Understand the significance of information provided in course outlines
- Course name and description (what the professor emphasizes)
- Professor's name and contact information
- Required and recommended texts (study guides)
- Course objectives
- Assignments and exams (dates, weight, details, etc.)
- Course Syllabus (i.e., topics and readings for each class)
Use the information from course outlines and time management strategies to plan the term (set goals and prioritize)
Use the course schedule, your familiarity with the material, the relative weight of the assignments and exams (that is, what percentage of the total grade are the assignments and exams worth), and information from the professor to help prioritize your tasks and manage your time effectively.
- Start with a term calendar that shows you the entire term at a glance. Write exam dates and assigment/lab due dates on this calendar, along with other events that will affect your schedule (example of a term calendar). You may want to use a paper calendar you post on the wall in a spot that catches your attention on a regular basis. Or, you could use the day timer provided to you by the USSU (University of Saskatchewan Students' Union), or an online calendar such as a google calendar, outlook or your PAWS calendar.
- When deciding how much time to spend on an assignment, consider the weight of the assignment and the difficulty of the class as well as how long it will take you to complete it. For example, it makes sense to budget three times as much time to writing a term paper worth 30% than you would in preparing for a midterm worth only 10%. However, you will also want to spend more time on the more difficult classes.
- The first time you do a new activity, you're facing a "double learning curve"-not only are you learning new material, you are also learning how to do a particular type of assignment. The first time you write a university-level paper, for example, you'll need to learn how to find appropriate resources, how the library works and what presentation format the professor expects. Allow extra time for this double learning curve. If you need some help in getting started, plan a visit to the University Learning Centre for Writing Help.

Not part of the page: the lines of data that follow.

O 9.919 2.571 -2.727
O 9.982 9.911 -2.737
O 9.914 6.424 -2.584
O 8.292 4.457 -2.475
O 4.499 4.651 -2.482
O 4.54 7.912 -2.454
O 8.155 8.282 -2.542
O 8.133 11.672 -2.503
O 8.009 0.947 -2.403
O 4.694 0.958 -2.405
O 11.763 8.081 -2.369
Cu 6.359 8.105 -2.302
O 6.723 6.351 -2.105
Zr 2.818 1.056 -1.411
Zr 6.37 4.476 -1.354
Zr 6.273 11.824 -1.387
Zr 10.009 8.161 -1.327
Zr 2.796 4.641 -1.233
Zr 9.931 4.717 -1.173
O 2.97 2.819 -0.228
O 6.319 8.711 -0.188
O 6.331 2.552 -0.11
O 9.762 6.541 0.002
O 4.837 4.693 0.147
O 7.751 11.551 0.122
O 0.831 1.089 0.215
O 7.903 4.656 0.204
O 5.138 8.205 0.395
O 7.521 8.239 0.385
Zr 4.488 6.255 1.477
O 6.328 6.498 2.257
O 4.415 8.165 2.86

A periodic cell (CuO40Zr19, charge +4, net moment 1 μB), relaxed in HSE06:
60
Lattice="3.6008 7.2017 -5.2272 3.6008 7.2017 5.2272 7.2017 -3.6008 -5.2272" pbc="T T T"
O 9.844 2.818 -8.077
O 9.992 6.094 -8.014
O 8.006 4.465 -7.718
Zr 6.248 4.365 -6.648
Zr 9.735 4.479 -6.596
O 6.138 6.316 -5.576
O 6.235 2.626 -5.502
O 10.283 2.814 -5.509
O 13.453 9.884 -5.538
O 10.075 6.215 -5.346
O 8.138 7.996 -5.226
O 8.336 1.056 -5.095
O 8.138 4.466 -5.148
O 11.746 8.147 -5.109
Zr 8.111 -0.739 -4.082
Zr 4.22 6.236 -4.114
O 6.308 6.321 -4.149
Zr 4.58 2.722 -4.024
Zr 11.628 9.944 -3.985
Zr 8.098 2.74 -3.913
Zr 8.44 6.261 -3.936
Zr 11.84 6.576 -3.856
Zr 7.936 9.694 -3.936
O 9.858 2.702 -2.878
O 6.303 2.84 -2.899
O 9.828 9.905 -2.901
O 6.207 9.987 -2.943
O 2.869 2.783 -2.812
O 10.08 6.263 -2.721
O 4.682 0.856 -2.558
O 8.172 7.958 -2.648
O 8.014 0.927 -2.514
O 4.611 4.791 -2.464
O 11.737 8.169 -2.478
O 8.063 11.66 -2.474
O 8.039 4.732 -2.437
O 4.775 7.913 -1.681
Zr 2.977 0.958 -1.465
Zr 9.82 8.108 -1.495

- One approach for dealing with last minute activities and assignments that compete for your time is to set due dates for assignments a week earlier than they actually are. It is better to have extra time planned for completing work and dealing with the unexpected, than to run out of time.
- To counter procrastination, break larger assignments into smaller tasks, and then set times to accomplish the smaller steps. Be sure to reward yourself! Give yourself a small reward for a small task, perhaps 5-15 minutes break for every 40-50 minutes of studying and a bigger reward, possibly a movie, for a week of following your study schedule. Be sure to reward both your process goals (Did you spend as much time studying as you'd planned?) as well as your progress goals (Did you make significant progress on the completion of your assignment?)